By a support worker at Rape and Sexual Abuse Service Highland

"What is it like to be a support worker for a Rape Crisis Centre?"

This question filled my mind with thoughts and reflections about all the survivors we have supported, the sessions we’ve had, the calls we’ve taken, all from people who made that leap of faith into our service. The ‘we’ I’m referring to is our team at RASASH, a group of women who share the same ethos, who support one another so that they can support others.

I find it hard to articulate what being a support worker at a Rape Crisis Centre is like for me. I’ve found myself in the supermarket on my way home from work and the check-out assistant casually asks, “How’s your day been?” I pause for a second not knowing what I could possibly say that would do justice to the day I’ve had, so I smile and say “good thanks, how’s your day?”

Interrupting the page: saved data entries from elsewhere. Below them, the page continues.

GeSi5W3 (space group #8), (010)-plane biaxial strain: -3% by GGA-PBE (remark: doubtful) -> electronic DOS in a window of about ±0.2 eV centered on the Fermi energy 0.087 states/eV per atom
FeO (space group #225) by revPBE -> electronic DOS in a window of about ±0.2 eV centered on the Fermi energy 0.675 states/eV per atom, ⟨vF⟩ 3.056 10⁵ m/s, spin polarization P close to the Fermi level -98.97 %, largest atomic spin magnetic moment 3.531 μ_B; vs observed: ordered moment = 4.03 μB (for Fe, for the composition Fe₀.₉₉O, at 8 K, by neutron diffraction, on a powder)
TiSeTe (space group P-3m1), on the lattice of MoSeTe by PBE+D3(BJ) -> electronic DOS in a window of about ±0.2 eV centered on the Fermi energy 0.857 states/eV per atom
IrPdSi4 (space group #166), pressurized to 2 GPa by r²SCAN -> electronic DOS in a window of about ±0.2 eV centered on the Fermi energy 0.184 states/eV per atom
Mo2Si4TiZr (space group #25) by revTPSS -> electronic DOS in a window of about ±0.2 eV centered on the Fermi energy 0.622 states/eV per atom
Cu2La (space group #191), pressurized to 1 GPa by WC -> electronic DOS in a window of about ±0.2 eV centered on the Fermi energy 0.614 states/eV per atom, ⟨vF⟩ 5.342 10⁵ m/s
HgPbSTe (space group #123) by r2SCAN+SOC -> electronic DOS in a window of about ±0.2 eV centered on the Fermi energy 0.356 states/eV per atom
4H-Cu (space group #194) by GGA-PBEsol -> electronic DOS in a window of about ±0.2 eV centered on the Fermi energy 0.308 states/eV per atom, ⟨vF⟩ 9.759 10⁵ m/s, energy relative to fcc 4.30 meV per atom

The truth is that today I sat with a woman who finally found the courage to tell someone that she had been raped. That she felt so traumatised by the abuse she endured, that she felt like giving up.

I witnessed a woman cry as she told me that it was the first time anyone believed her. That she was able to say what had felt unspeakable for many years.

I watched a woman sit up tall, step into her power and begin to face the pain that she had been running from for so long.

I spent time with a man, who said it helped just to speak and be heard.

But most of all today, I was humbled by survivors who, in spite of everything, have shown incredible strength just by still being here.

So, what does it feel like to be a support worker you ask? It’s feeling great anger and sadness about what some people do to others. It’s feeling outraged at society for facilitating and covering up abuse.

But overwhelmingly, it’s feeling thankful. Thankful to be part of a movement that fights back against ‘rape culture’ and supports survivors. Thankful to be trusted by a survivor to walk alongside them in their healing journey.

As a support worker, I am able to assist survivors in the realisation that they were not to blame, that they are not alone, and that the way they feel does not mean something is wrong with them, but is a normal response to what was done to them.

Every day, I am humbled by the strength of survivors. And each night, I go to bed feeling tired, but so incredibly grateful for the opportunity, ability, and the privilege to do what I do and for the support and love of my colleagues and my family.